An old house has history. It has staying power, and even more exciting, it's an environmentally sound idea: You're not wasting materials to build something new.
I've discovered, however, that sometimes exciting isn't exactly good. Sometimes, that old curse we've all heard fits perfectly.
"May you live in exciting times."
The house I'm renting is very exciting.
|I keep expecting to see The Woman In Black looking |
through one of the top windows!
You know that I love renting this house. It has a nice sized yard for my edible gardening, the neighbors are great, and the owners (who are really wonderful) allow dogs - something that's not particularly common.
So what's the problem, you ask?
Houses built before 1950 are at high risk for lead contamination. For many people, this is common knowledge. For me, however, it's not.

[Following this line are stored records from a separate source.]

Estimates from a network trained on simulations for real and hypothetical materials (not first-principles results).

With ML-DFT (r2SCAN), we obtain for Co₃NiPd₂ [P4mm, no. 99] a modulus of rigidity (G) of 78 GPa. With ML-r2SCANh, we obtain for perovskite lanthanum tungsten nitride an ε∞ of 10.3. With an ML model of the study of a defect (r2SCAN, against HSE06's band edges), we obtain for Bi-site Cr (CrBi) in Bi₂MoO₆ [Aea2, no. 41] (remark: further charges may be stable) a defect formation energy at mid-gap under the most favorable growth conditions of 1.22 eV. Calculations on Cr on Dy's site in Dy2O3 [Ia-3] with ML-r2SCAN with HSE06 band edges (remark: further charges may be stable; 4f levels left out) yield a (+1/0) donor level above the valence band of 1.68 eV. With ML-r2SCAN+rVV10, we obtain for AgCaLaSe₃ [Pnma, no. 62] an isotope-pure κph at T = 300 K, averaged over directions (BTE, r2SCAN) of 1.14 W/(m K). Calculations on cubic Sr₃SnO(100) on cubic Mg₃NF₃(100) with ML-r2SCAN+rVV10 with HSE06 band edges (remark: this method failed a lab check) yield an n-type Schottky barrier of 2.01 eV. Calculations on amorphous silicon scandium magnesium oxide (Sc/(Si+Sc+Mg) = 0.24, Mg/(Si+Sc+Mg) = 0.04) with an ML model of a learned potential yield a mass density ρm of 2.50 g/cc. Calculations on amorphous lanthanum silicon aluminum oxide (Si/(La+Si+Al) = 0.34, Al/(La+Si+Al) = 0.11) with an ML model of a learned potential yield a mass density ρm of 4.84 g/cc.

Estimates, from a fitted model

# ML-estimated band gap [electron volts]; ML-estimated formation enthalpy [eV/atom]; ML-estimated atomic volume Ω [Å³]; ML-estimated melting point [K]
HoZnO3: 4.05 -2.81 12.3 1895
C$_{0.85}$B$_{0.15}$: 3.03 0.10 6.3 2103
Mn$_{2.8}$Zn$_{0.2}$O$_4$ (manganese zinc oxide): 2.28 -2.03 10.7 1744
Rb$_7$LiMnSe$_5$ (rubidium lithium manganese selenide): 2.43 -1.26 35 1030
LiTaY$_{0.0075}$Pr$_{0.0001}$O$_3$: 4.58 -2.95 10.6 1837
Ba$_2$O$_{18}$S$_3$V$_4$: 2.06 -2.33 13.1 1259
Ta1.9Nb0.1NiO6: 3.59 -2.68 11.2 2086
Ag$_{0.99}$Cu$_{0.01}$BiP$_2$S$_6$: 1.66 -0.31 22 903
AgCuIO3F2: 2.40 -0.89 14.3 692
InGaSe3: 2.12 -0.73 26 1125
Ga$_2$Na$_2$S$_6$Si: 3.64 -1.11 23 1026
Ba2Ce2S5 [Pbca]: 2.35 -2.44 28 1936
BiCsMnS$_6$Sb$_2$: 1.27 -0.62 26 1027
SbSeCl: 1.96 -0.56 27 664
AsCsS$_4$Sn: 2.29 -0.68 29 808
Cu$_2$CdGeS$_{3.36}$Se$_{0.64}$: 1.88 -0.49 20 1200
K$_2$Mg$_3$S$_4$ (potassium magnesium sulfide): 4.33 -1.64 24 1448
K$_2$Cu$_{0.25}$Zn$_{0.75}$Ge$_2$Se$_6$: 1.91 -0.77 28 887
InNaSe$_8$Si$_3$: 2.51 -0.69 26 968
Al$_{0.55}$In$_{0.45}$P (aluminum indium phosphide): 2.32 -0.55 23 1608
Al$_2$Li$_2$O$_6$Si [Fdd2]: 7.83 -3.12 10.4 1573
CsGd$_2$CuO$_4$ (cesium gadolinium copper oxide) [Cmcm]: 3.24 -2.79 17.2 1774
Rb$_{0.1}$Li$_{1.9}$CdSiS$_4$: 3.63 -1.16 21 1217
Be$_2$Si$_{0.94}$Sn$_{0.06}$O$_4$: 7.54 -3.10 8.9 1989
CsSnAlSe4: 2.37 -0.97 33 1071
Cd$_{0.9}$Mg$_{0.1}$Se (cadmium magnesium selenide): 1.97 -0.79 28 1399
Fe$_8$Al$_2$IrO$_{14}$ (iron aluminum iridium oxide): 1.10 -1.88 10.4 1687
C$_2$MnN$_2$O$_2$: 4.59 -0.76 13.0 848
CaO$_3$SSc$_2$: 4.04 -3.44 13.9 2139
CuBiSBr: 1.12 -0.46 25 787
O$_4$SeSn: 4.38 -1.37 14.5 985
YbZn$_{0.76}$Mg$_{1.24}$Sb$_2$ (ytterbium zinc magnesium antimonide): 0.57 -0.71 27 1268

Approximate values from a learned model

Q: What does ML-r²SCAN give for the (11-1) surface of Cu2ZnPbSe3S in Cm?
A: The surface formation energy is 0.36 J m⁻².

Task: estimate the ML-r²SCAN result for the CuS8Ti4(110) surface in F-43m.
Answer: surface formation energy 0.47 J m⁻²

Task: estimate the ML-r2SCAN+rVV10 result for the AsInKSbZn(001) surface in Pnma.
Answer: surface formation energy 0.52 J m⁻²

Q: What does ML-r²SCAN give for the (010) surface of Ag2HgGeTeS3 in Pc?
A: The surface formation energy is 0.24 J m⁻².

Task: estimate the ML-r²SCAN result for the HfO6Pt2(010) surface in Cmmm.
Answer: surface formation energy 1.36 J m⁻²

Q: What does ML-r²SCAN give for the Al4FeY(130) surface in Cmcm?
A: The surface formation energy is 1.40 J m⁻².

Q: What does ML-r²SCAN give for the O13V6(111) surface in Fmmm?
A: The surface formation energy is 0.67 J m⁻².

Task: estimate the ML-r2SCAN+rVV10 result for the (1-10) surface of C13H16AgBrN2 in P-1.
Answer: surface formation energy 0.11 J m⁻²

# Learned estimates of DFT results for known or invented materials (not simulated directly)

A (103) slab of orthorhombic HfCaO3 (space group Pnma, no. 62) was studied in ML-r2SCAN+rVV10, where its E_surf equals 1.71 J/m².
A (010) slab of orthorhombic Pd2RhS4 (space group Imma, no. 74) was studied in ML-r2SCAN+rVV10, where its E_surf equals 0.93 J/m².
# Machine-learning estimates

[ML-r2SCAN+rVV10] glassy Si0.65In0.35Ox (remark: a learned potential made the glass): density = 3.74 g/cm³
[ML-r2SCAN] RhLa4 in I41/amd, No. 141: formation energy = -0.35 eV/atom
[ML-r2SCAN+rVV10] glassy hafnium aluminum yttrium silicon oxynitride (Hf0.32Al0.28Y0.21Si0.19O0.806N0.633) (remark: a learned potential made the glass): formation energy = -2.58 eV/atom
[ML-HSE06] Ba4Nb3F23 in Cc (remark: without LO-TO splitting): highest zone-center phonon = 684 cm-1
[ML-r2SCAN+rVV10] glassy hafnium zirconium lanthanum oxynitride (Hf0.53Zr0.4La0.07O1.13N0.557) (remark: a learned potential made the glass): density = 7.88 g/cm³
[ML-r2SCAN] Al16V3Sc4 in P4/mmm, No. 123: estimated band gap = 0.00 eV
[ML-r2SCAN] Zn2Ag in Pnma, No. 62: estimated band gap = 0.00 eV
[an ML model of a dielectric-dependent hybrid + spin-orbit coupling] interface of AgTaO3 with CaHfO3, (001) orientation, at the in-plane lattice constant of KSbO3 (remark: this method failed a lab check): hole barrier from the first layer into the second = 0.97 eV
Predictions of a model fitted to DFT for real and hypothetical materials (not first-principles results).

Ba<sub>2</sub>ZnHfS<sub>5</sub> (space group Cmc2<sub>1</sub>) / ML-r²SCAN / r2SCAN band gap without spin-orbit coupling 1.31 eV
AcMoN3 (space group P21/m) / ML-r²SCAN / r2SCAN band gap without spin-orbit coupling 1.56 eV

Neural-network predictions for known or invented materials (not calculations):

## Cr$_3$Mn$_2$As$_6$ (C222$_1$, #20)
ML-r²SCAN+rVV10 results
theoretical density: 6.30 g/cm3

## YBiO3 (P63cm)
ML-r²SCAN+rVV10 results
theoretical density: 7.32 g/cm3

## AlTi$_2$Hf$_3$ (Cmmm, #65)
ML-DFT (r2SCAN) results
theoretical density: 9.4 g/cm3

## Nb$_2$SiO$_4$ (Fd$\bar{3}$m, #227)
ML-r²SCAN+U results
theoretical density: 5.78 g/cm3

## Sr6Ga5 (Immm)
ML-DFT (r2SCAN) results
theoretical density: 4.11 g/cm3

## Bi$_{12}$AgCo$_3$Zn$_3$ (Amm2, #38)
ML-r²SCAN+rVV10 results
theoretical density: 10.6 g/cm3

## Pd$_3$IrLa$_2$Ge$_4$ (P$\bar{4}$m2, #115)
ML-DFT (r2SCAN) results
theoretical density: 9.3 g/cm3

## MoWO6 (P6322)
ML-DFT (r2SCAN) results
theoretical density: 5.77 g/cm3

## GaCu$_8$ (I4/mmm, #139)
ML-DFT (r2SCAN) results
theoretical density: 9.03 g/cm3

## Al$_4$Ga$_3$CuSr$_2$ (P$\bar{4}$m2, #115)
ML-DFT (r2SCAN) results
theoretical density: 4.49 g/cm3

## LiSeO$_2$ (P2/c, #13)
ML-DFT (r2SCAN) results
theoretical density: 3.72 g/cm3

## Ga$_4$HgP$_4$S (R3m, #160)
ML-r²SCAN+rVV10 results
theoretical density: 5.02 g/cm3

## AlIn$_3$La$_2$O$_9$ (Cmcm, #63)
ML-r²SCAN+U results
theoretical density: 6.48 g/cm3

## Au$_6$HfY (Pmm2, #25)
ML-DFT (r2SCAN) results
theoretical density: 16.0 g/cm3

## Al$_2$TmY$_2$Ge$_3$P$_{12}$ (I$\bar{4}$, #82)
ML-DFT (r2SCAN) results
theoretical density: 4.14 g/cm3

## BaIr$_5$ (Cmmm, #65)
ML-DFT (r2SCAN) results
theoretical density: 16.5 g/cm3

The area of town in the desert southwest that I previously lived in was relatively new. Indeed, when I went to elementary school, none of those houses even existed. Lead was never a concern for me.
I took my daughter for her yearly appointment yesterday, and they did a lead risk assessment. A series of questions were asked to determine what her risk level was. Halfway through, I knew she was going to have to be tested.
Her risk level was staggeringly high.
This doesn't mean that she actually has lead contamination. It's likely that she doesn't. The problem, though, is that I don't know.
Since I'm renting, I have no frame of reference for the knowledge. It's not like I talk to the owners of this old house all the time, and having no previous thoughts about lead issues, it never once occurred to me to ask about it.
The paint in some areas is chipping from the old, dented wood.
I found the paint that was last used on the sill, so I know that paint is safe, but I can't really tell if that was the first time it was painted. I'll have to redo that paint job. That's an easy fix. I'm not really very concerned about that.
My concern is the basement.
I don't have the knowledge necessary to recognize lead pipes (versus other metals... except copper. That one is easy), so I don't know if my daughter, who spends a lot of time in the basement with me, has had any exposure to lead down there. Granted, as long as she's not licking any lead pipes, she's fine in that regard, but I'm a mom. I worry about everything.
It's also pretty obvious that the basement of this old house has been painted over a few times in at least one area, and the paint is chipping. I'm sure the topcoat of paint is fine. The lower coats? Those I'm not sure of.
All in all, I think everything is just fine. Based off of what I know about the house's owners, if they knew about a problem, they'd mention it. These are good people.
It's the not knowing that scares me. I really like this old house (built in 1896, I believe, though I may be off by as many as three years), but it has definitely caused me to live in exciting times!